I will leave you with the future. I’m certainly no techno-geek but I discovered ‘Google Goggles‘ this last week on my iPhone – Google Search App. You take a picture and it will scan and locate tags on the internet for your photograph. Hyper-photography.
Hyperphotography is a “paradigm shift into another medium, or more precisely into an interactive, networked multimedia, which distances itself from conventional photography.” Fred Ritchin
What are the biggest databases of images in the world – Getty/Corbis – Flickr which has a user-monetising deal with Getty. Instagram, has billions of images. Facebook which bought Instagram.. (they’re not stupid) has billions of images.
This is the age of 24/7 news, syndication/aggregation sites (Huffington Post). Less people pay for news. Celebrity culture – advertising and brand value does. Standards slip. Quality issues aside, what do picture editors need for the most part; cheapest pictures that do the job.

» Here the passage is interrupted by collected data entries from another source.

Estimated by a model fitted to DFT

- lanthanum(III) oxide (P3̄m1, no. 164), tantalum interstitial migration, hexagonal, doubly positive: estimated r2SCAN meta-GGA migration barrier 1.72 eV
- zirconium oxide (P4₂/nmc, no. 137), tungsten interstitial migration, tetragonal, triply positive: ML-predicted r2SCAN meta-GGA migration barrier 2.39 eV
- GeO2 (P42/mnm), B migration by the interstitial mechanism, rutile, charge +3: estimated HSE06 hybrid DFT migration barrier 1.02 eV
- disilicon dinitride oxide (Cmc2₁, no. 36), carbon interstitial migration, orthorhombic, net charge 0: estimated r2SCAN meta-GGA migration barrier 1.93 eV
- gallium(III) arsenide (F4̄3m, no. 216), tungsten interstitial migration, zinc-blende, singly positive: ML-predicted HSE06 hybrid DFT migration barrier 1.35 eV
- Ge (Fd-3m), Cu migration by the interstitial mechanism, diamond-cubic, charge +2: estimated r2SCAN meta-GGA migration barrier 0.2 eV
- boron monoarsenide (F4̄3m, no. 216), boron-vacancy-assisted migration of boron-site niobium, zinc-blende, singly positive: ML-r2SCAN meta-GGA migration barrier 3.97 eV
- carborundum (P6₃mc, no. 186), carbon-vacancy-assisted migration of carbon-site zirconium, 4H, net charge 0: ML-predicted r2SCAN meta-GGA migration barrier 4.77 eV
- BeO (P63mc), Cr migration by the interstitial mechanism, wurtzite, charge +2: estimated r2SCAN meta-GGA migration barrier 1.88 eV
- aluminium arsenide (F4̄3m, no. 216), antimony interstitial migration, zinc-blende, singly negative: estimated r2SCAN meta-GGA migration barrier 0.96 eV
- yttrium(III) oxide (Ia3̄, no. 206), yttrium-vacancy-assisted migration of yttrium-site boron, bixbyite, triply negative: ML-predicted r2SCAN meta-GGA migration barrier 2.15 eV
- ordered Hf₀.₅Zr₀.₅O₂ (Pc, no. 7), bismuth interstitial migration, ordered ferroelectric, singly positive: ML-estimated r2SCAN meta-GGA migration barrier 1.36 eV
- boron nitride (P6₃/mmc, no. 194), ruthenium interstitial migration, hexagonal, singly positive: estimated r2SCAN meta-GGA migration barrier 0.51 eV
- CdTe (F-43m), W migration by the vacancy mechanism, zinc-blende, on Cd's site, paired with a vacancy of Cd, charge +2: ML-r2SCAN meta-GGA migration barrier 1.97 eV
- ZnO (P63mc), In migration by the interstitial mechanism, wurtzite, charge +3: ML-estimated r2SCAN meta-GGA migration barrier 1.1 eV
Calculated results with some random noise added

Calculations on N on the O sublattice and Y at a site normally held by Hf on neighbouring sites in polar orthorhombic HfO2 with approximate HSE06 yield a binding energy (positive if they attract) (N_O(+2) + Y_Hf(-1) → N_O–Y_Hf(+1)) of 0.47 eV. With approximate HSE06, we obtain for the Pt_Si-Na_i complex in silicon a defect-pair binding energy for Pt_Si(+1) + Na_i(+1) → Pt_Si–Na_i(+2) of -0.48 eV. Calculations on Al at a site normally held by Zr paired with Al on the Hf sublattice at nearest-neighbour distance in Hf0.5Zr0.5O2 in hafnia's polar orthorhombic form, with Hf and Zr in alternate (001) planes with approximate HSE06 yield a pair binding energy at total charge -2 of -0.24 eV. Calculations on one Si atom in place of a host C atom with a vacancy on the C sublattice as its nearest neighbour in 4H-SiC with approximate HSE06 (remark: Si_C–v_C can rearrange into a lower defect) yield a binding energy (positive if they attract) (Si_C(0) + v_C(+1) → Si_C–v_C(+1)) of 0.56 eV. With approximate HSE06, we obtain for the 1NN complex of Mg occupying one Al site with the Ti_Al substitutional defect in alpha-Al2O3 in R-3c a binding energy (positive if they attract) (Mg_Al(-1) + Ti_Al(+1) → Mg_Al–Ti_Al(0)) of 0.58 eV. With approximate HSE06, we obtain for one Sc atom in place of a host Al atom and Mg at a site normally held by Al on neighbouring sites in w-AlN a pair binding energy for a Fermi level at the valence band's top of -0.07 eV. With approximate HSE06, we obtain for Cd on the Ga site beside a B_Ga substitution in hexagonal GaN a binding energy of the pair in charge state -1 of 0.65 eV.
The numbers that follow are not calculations or measurements: all are machine-learned estimates of what the specified method would give. Some random noise has been added.

Estimated r2SCAN+rVV10 predicts the interfacial work of separation for Re(0001) on tugarinovite-type MoO2(010) with H at a dose of 1.4e15 cm^-2 trapped beneath the film (remark: this method has passed no lab check, and failed one on pairs that react) to be 0.6 J/m2.
For the bulk-to-interface transfer energy (dopant energy at the best interface site minus that in the semiconductor) for the C interstitial at the interface of CoSi on SiGe(110) (remark: an idealized interface), the estimated r2SCAN value is -2.40 eV.
The table lists the estimated HSE06 neutral-state binding energy for an extra Ag atom between lattice sites directly beside a substitutional Mo atom in silicon as about 3.02 eV.
With exchange and correlation described by estimated HSE06, the binding energy (separated minus paired, all defects neutral) for the nearest-neighbour configuration of a vacant lattice site and a substitutional Sr atom in germanium is about 3.0 eV.
We consider a complex of substitutional Ti on the Si site and P on the Si sublattice at nearest-neighbour separation in zircon, ZrSiO4, for which the estimated HSE06 association energy (energy released on pairing, with all species neutral) is 0.8 eV.
Our estimated HSE06 estimate of the neutral-pair binding energy for the 1NN complex of the Ni_Ge substitutional defect with substitutional Zn on the Ge site in germanium is 0.3 eV.
For an interstitial Mn atom with substitutional Ta on the Si site as its nearest neighbour in SiGe, we find the estimated HSE06 binding energy (separated minus paired, all defects neutral) to be 1.2 eV.
Property: relaxed adhesion energy (work per area to split the interface, minimized over which surface keeps the impurity); system: Ta(110) on Ti-ended Ti2AlN(0001) (211 MAX structure) with H at a dose of 7.8e14 cm^-2 trapped beneath the film (remark: this method has passed no lab check, and failed one on pairs that react); estimated r2SCAN+rVV10 value: 4.0 J/m2.
Here the binding energy (cost of moving the two defects far apart, all species neutral) for one Cl atom in an interstitial position and the S interstitial on neighbouring sites in La2O3 (P-3m1) is given by estimated HSE06 as 0.8 eV.
Next is Os(0001) deposited over a sheet density of 9.6e14 S atoms per cm² on caesium chloride-type RuSi(110) (remark: not checked against measurements), where estimated r2SCAN puts the work of separation (relaxed separated slabs minus the joined interface, per unit area, with the impurity on its preferred side) at about 0.5 J/m².
Next is the Ag(111)/anti-rutile-type Ti2N(101) junction incorporating S at a dose of 6.2e14 cm^-2 (remark: this method has passed no lab check, and failed one on pairs that react), where estimated r2SCAN+rVV10 puts the interfacial work of separation at about 1.1 J/m2.
The relaxed work of separation that estimated r2SCAN assigns to Cr(110) on anti-CdI2-type Ta2C(0001) with B impurities at 9.8e14 cm⁻² between them (remark: not checked against measurements) is 5.9 J/m².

The technology is already here – the structure of the semantic web means apps like Goggle will become increasingly accurate (thanks to us). Just like character recognition technology ReCAPTCHA is translating old books.
Eventually, I can envision image recognition from Google being used to auto-tag flickr/facebook/instagram images – every single one. Will people agree to relaxed access to photographs / loss of image rights – perhaps if the millions of instagrammers are offered recompense (as Flickr-Getty). May be. Google already allows you to make money from blogs (Adsense). Link Facebook to your bank account and voilà. These companies may despise each other – but when it comes to shareholder value and efficiency they will do the deals – not so far-fetched now.
We want cheap news. Touch screen tablet computers mean more images – No one will notice watermarks in the sea.
Who will survive? I’m no expert, but I guess the rich and connected (nothing new), the specialist artists/photographers (like Corbijn) and those few with enough quality education to making a living off deciphering the ‘context’ in the post-modern tidal wave.
What would Google do?
—–> Billions of auto-tagged images/categorised by us. Practically free. Immediate access. Less photographers.